Bug #7282

Updated by Florian Haas about 6 years ago

This isn't fully confirmed yet, because we haven't found a reliable way to reproduce. In short, it seems that if you have either an rbd-backed libvirt storage pool or an rbd-backed Qemu/KVM domain, and some borked objects in your RBD, then something seems to spin inside libvirtd, blocking *all* libvirtd connections on that host.

Which would mean that a handful of bad RADOS objects could take down an entire virtualization host potentially running scores or hundreds of guests, which would be sufficiently painful to merit reporting an issue even if not fully confirmed.

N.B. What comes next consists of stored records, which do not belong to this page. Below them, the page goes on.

# Estimates from a network trained on simulations for real and hypothetical materials (not first-principles results)

ML-r²SCAN+U+rVV10 run on OsZrO5 (C2/m), (001) surface finished: IP = 7.13 eV
an ML model of the study of adsorption in HSE06 (starting from r²SCAN's structures) run on CaNiHf₂O₆(0001) surface (R3̄) finished: energy of fluorine adsorption with the Heyd–Scuseria–Ernzerhof (HSE06) functional = 1.53 eV
ML-r²SCAN+rVV10 run on Al3In4 (R-3), (0001) surface finished: workfunction = 4.03 eV
ML-r2SCAN meta-GGA run on MgBe₂As₂ (P3̄m1), temperature: 300 finished: directionally averaged lattice thermal conductivity κl at 300 K for a monoisotopic composition (Peierls–Boltzmann equation, r2SCAN) = 12.2 W m-1 K-1
an ML model of a learned potential run on amorphous Al₂₁.₆Si₁₇O₅₁.₆N₉.₈ finished: mass density (ρ) = 2.71 g/cm^3
ML-r²SCAN+rVV10 run on Rb₂Sc₄Sn₃O₁₃ (P4/nmm) finished: valence-band hole effective mass = 3.11 m0
ML-r²SCAN+rVV10 run on Hg4Se3Te (P3121), (10-11) surface finished: surface energy = 0.35 J/m^2
ML-r²SCAN+U run on KBiO3 (P-31c) (remark: without LO-TO splitting) finished: top zone-centre optical mode = 572 cm⁻¹
ML-r²SCAN on a learned potential's paths run on Nb₄N₅ (I4/m), V_N migration, path: the easiest finished: activation barrier for hopping = 2.84 eV
ML-r2SCAN meta-GGA run on SrY₃Ru (P6₃/mmc) (remark: without LO-TO splitting) finished: top zone-centre optical mode = 189 cm⁻¹
ML-r2SCAN meta-GGA run on Ca₈Pt₂Cu (Cm) finished: resistivity ρ at 300 K = 34.4 uOhm cm
ML-r²SCAN+rVV10 run on LuSBr bilayer (remark: this method failed a lab check) finished: work of separation W_sep = 0.220 J/m^2
ML-r²SCAN+rVV10 and HSE06 run on Pb2Cu(OH)4Cl2 (P4mm) finished: εs = 13.7
ML-r²SCAN with HSE06's shift run on amorphous Si51Cu39Zr10 oxide (remark: a learned potential made the glass; this method failed a lab check) finished: estimated Tauc gap energy ET = 4.53 eV
ML-r2SCAN meta-GGA run on Mn7W2N9 (C2) finished: average linear thermal expansivity at T = 300 K = 5.7 ×10⁻⁶ K⁻¹
ML-r2SCAN meta-GGA run on Sr₆AlGa (I4/mmm) finished: shear modulus = 12.3 GPa
ML-r²SCAN+rVV10 run on GeZn₄Te₅ (I4̄m2), neutral Te vacancy, at the Te-rich extreme finished: defect formation enthalpy ΔHf = 2.76 eV
an ML model of a dielectric-dependent hybrid + spin-orbit coupling run on BaZrO3/Ba0.5Sr0.5TiO3 on BiLuO3(001) (remark: this method failed a lab check) finished: band offset CBM(Ba₀.₅Sr₀.₅TiO₃) − CBM(BaZrO₃) = -1.52 eV
ML-r2SCAN meta-GGA run on LaThAs₂ (R3̄m) finished: resistivity ρ at 300 K = 21.6 uOhm cm
ML-r²SCAN+rVV10 run on film of Li(110) on CaTiO₃(100) (orthorhombic perovskite structure) (remark: this method failed a lab check) finished: W_sep = 1.55 J/m^2
ML-HSE06 + spin-orbit coupling run on In₀.₆₂₅Al₀.₃₇₅As₀.₇₅Sb₀.₂₅/In₀.₅Al₀.₁₈₇₅Ga₀.₃₁₂₅As interface, (001) orientation, at the in-plane lattice constant of In₀.₇₅Al₀.₂₅As (remark: this method failed a lab check) finished: band offset CBM(In₀.₅Al₀.₁₈₇₅Ga₀.₃₁₂₅As) − CBM(In₀.₆₂₅Al₀.₃₇₅As₀.₇₅Sb₀.₂₅) = -0.24 eV
ML-HSE06 hybrid DFT run on NaBa4U3O12 (Im-3m) finished: estimated E_gap = 3.77 eV
ML-r2SCAN meta-GGA run on Ca₅Nb₄O₁₅(0001) surface (P3̄c1), from the bulk band edges finished: IP = 5.89 eV
ML-HSE06 hybrid DFT run on BaSrTaSiO₅ (Pmmm) finished: estimated E_gap = 0.00 eV
ML-r2SCAN meta-GGA run on MoP(001) surface (Pnma) finished: workfunction = 4.86 eV
ML-r2SCAN meta-GGA run on crystalline IrWC2 on amorphous Al2O3 with 7 O/nm² between them (remark: a learned potential made the glass; this method failed a lab check) finished: gate electrode EWF = 5.10 eV
ML-r²SCAN+rVV10 run on MgF₂(0001) surface (P3̄m1) finished: IP = 9.99 eV
ML-r²SCAN+rVV10 run on CsLi3In4Te8 (Pccm) finished: E_form = -0.77 eV/atom
an ML model of the study of adsorption in HSE06 (starting from r²SCAN's structures) run on Li₂Mg(SO₄)₂(011) surface (P2₁/c) finished: energy of hydrogen adsorption with the Heyd–Scuseria–Ernzerhof (HSE06) functional = 1.67 eV
ML-r²SCAN+rVV10 run on Y₂Ti₂O₇(100)/KNdTe₂(101̄4) (remark: this method failed a lab check) finished: W_sep = 0.85 J/m^2
an ML model of a calculation of effective masses (r²SCAN on HSE06's structure, without spin-orbit coupling) run on Be₆Ga₈InSi₆B₃P₂₄ (P1) finished: direction-averaged hole mass = 0.50 m0
ML-r²SCAN+U run on Fe2O2(OH)2·H2O (P21), (001) surface, from the bulk band edges finished: IP = 6.06 eV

Within ML-r²SCAN, the crystalline Ti3ScN4/zirconia interface (remark: a learned potential made the glass; this method failed a lab check) is found to have an effective work function of 3.63 eV.

tetragonal In2TeS2 (I41md) was studied in ML-r2SCAN and r2SCAN+rVV10, where its electronic contribution to the dielectric constant equals 5.54.

I41/a ZrGeO4(001) on I-4 BAsO4(100) was studied in ML-r2SCAN+rVV10 (remark: this method failed a lab check), where its interfacial work of separation equals 0.89 J/m2.

tetragonal Cs5Li(Se2O6)2Cl2 (P4/mnc) was studied in ML-r²SCAN, where its hole eff. mass equals 8.5 m0.

Within ML-r²SCAN, orthorhombic ThCoB8 (P21212) is found to have a B_0 of 225 GPa.

rhombohedral PbMnF6 (R-3) was studied in ML-r²SCAN, where its estimated electronic band gap equals 2.16 eV.

Mn in Co at 550 K was studied in ML-r²SCAN, where its ΔG_seg at grain boundaries equals -0.25 eV.

Na8Se92 glass (at.%) was studied in ML-r2SCAN+rVV10 (remark: a learned potential made the glass), where its mass density equals 4.23 g cm⁻³.

A dilute Al solute in In (I4/mmm) was studied in ML-r²SCAN, where its enthalpy of dissolution of the solute from its elemental form equals 0.55 eV.

Within ML-GGA-PBEsol, a (11-23)-oriented trigonal Sc7Si3 surface (P312) is found to have a surface energy σ of 1.50 J/m2.

Zn3Ga4Ti (R-3m) was studied in ML-r²SCAN, where its plasma energy ħω_p equals 5.35 eV.

La3GaO6 (Cmc21) was studied in ML-r2SCANh, where its static dielectric constant ε_0 equals 16.5.

Within ML-HSE06, on the structure from r2SCAN+U, triclinic CaNdCoTaO6 (P-1) is found to have an electronic contribution to the dielectric constant of 4.28.

amorphous As46Pb21Sn18Zn15 oxide was studied in ML-r2SCAN+rVV10 (remark: a learned potential made the glass), where its Young's modulus equals 52.9 GPa.

tetragonal Na3Li3Sc2S6 (P4/nmm) was studied in ML-r²SCAN, where its electronic contribution to the dielectric constant equals 4.68.

ScPd on β-Ga2O3(100) was studied in ML-r2SCAN with HSE06 band edges (remark: this method failed a lab check), where its Schottky barrier Φ_n equals 0.05 eV.

Within ML-HSE, triclinic Ra2Fe2Co2F17 (P-1) is found to have an estimated electronic band gap of 2.90 eV.

silicon disulfide (010) [Ibam] on an YNiBi(110) [F-43m] substrate, lattice match 2 was studied in ML-r2SCAN+rVV10 (remark: this method failed a lab check), where its interfacial work of separation equals 0.58 J/m2.

The (011) surface of Th6Zn2C (P21/c) was studied in ML-RPBE, where its adsorption energy of atomic carbon at the GGA-RPBE level equals 1.06 eV.

CuAu(110) [P4/mmm] on an indium arsenide (111)A [F-43m] substrate was studied in ML-r2SCAN+rVV10 (remark: this method failed a lab check), where its interfacial work of separation equals 1.64 J/m2.

Within ML-r2SCAN+rVV10 with HSE06 band edges, a silver(111) contact to gallium telluride monolayer (remark: this method failed a lab check) is found to have a Schottky barrier Φ_n of 0.42 eV.

tetragonal Sc4TiZn2Co (P4mm) was studied in ML-r²SCAN, where its B_0 equals 82 GPa.

Within ML-r²SCAN, a (110)-oriented monoclinic Ga4Co4As12Ir9Rh3 surface (Pm) is found to have a work function of 4.87 eV.

Co on Ti's site in TiS2 (P-3m1) (in the growth that favours it most) was studied in ML-r2SCAN+rVV10 with HSE06 band edges (remark: further charges may be stable), where its defect formation energy E^f for a mid-gap Fermi level equals 0.91 eV.

Within ML-r²SCAN, rhombohedral Hf2Ta4C5 (R-3) is found to have a room-temperature resistivity of 24.2 micro-ohm cm.

Within ML-r²SCAN, a (01-1)-oriented triclinic ScSi2O6 surface (P-1) (from the bulk band edges) is found to have a valence band maximum below the vacuum level of 7.93 eV.

Within ML-r2SCAN+rVV10, tungsten disilicide (001) [I4/mmm] on a thorium(100) [Fm-3m] substrate (remark: this method failed a lab check) is found to have an interfacial work of separation of 3.66 J/m2.

Within ML-r2SCAN+rVV10, LiZrPtTl (F-43m) is found to have a formation energy per atom of -0.68 eV per atom.

Within ML-r²SCAN, a (111)-oriented orthorhombic Ag5Pd6 surface (Cmmm) is found to have a work function of 4.72 eV.

Within ML-r²SCAN, Sc8Ge (C2/m) is found to have a B_0 of 61 GPa.

Within ML-HSE, anti-La2O3-type trimagnesium dinitride is found to have an estimated electronic band gap of 2.60 eV.

Within ML-r²SCAN, an isolated Mn solute atom in palladium is found to have an enthalpy of dissolution of the solute from its elemental form of -1.64 eV.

What's extremely painful is that the issue produces zero logs. Even strace is unhelpful.

Platform: Ubuntu 12.04.3
Ceph client tools including librados and librbd: Dumpling (0.67.5-1precise)
Libvirt: 1.0.2 (1.0.2-0ubuntu11.13.04.5~cloud1) from Ubuntu Cloud Archive from Grizzly (can't run 1.1.1, being bitten by

Steps to (possibly) reproduce:

* - Create a problematic state in your cluster, for example, have some unfound objects in a pool used by your guests' RBD volumes
* - Create an rbd storage pool XML definition
* - Fire up libvirtd
* - Run @virsh@

* observe that @list@ quickly responds with a list of currently running VMs

* run @pool-define <path-to-definition.xml>@

* observe that @list@ is still snappy

* run @pool-start <name-of-pool>@

* try @list@ again. If you hit the problem, it will block indefinitely.

The problem is not with the pool though. Remove the pool, try the same with a domain definition using an rbd backed drive. Once you start a guest backed by a problematic RBD, virsh starts blocking.

Of course, that also means once you've hit the problem, a reboot is the only way out (because the only way to kill the pool or domain would be through a libvirtd socket again).

Because it's practically impossible for a user to enumerate all the RADOS objects in a PG, it's almost infeasible to determine ahead of time which RBDs might be affected by something like an unfound object, as the latter are always reported by PG.

All this makes the issue possibly extremely tricky to reproduce, but when it hits, its impact is frightening. I'll leave this at sev 3 since it's not reliably confirmed.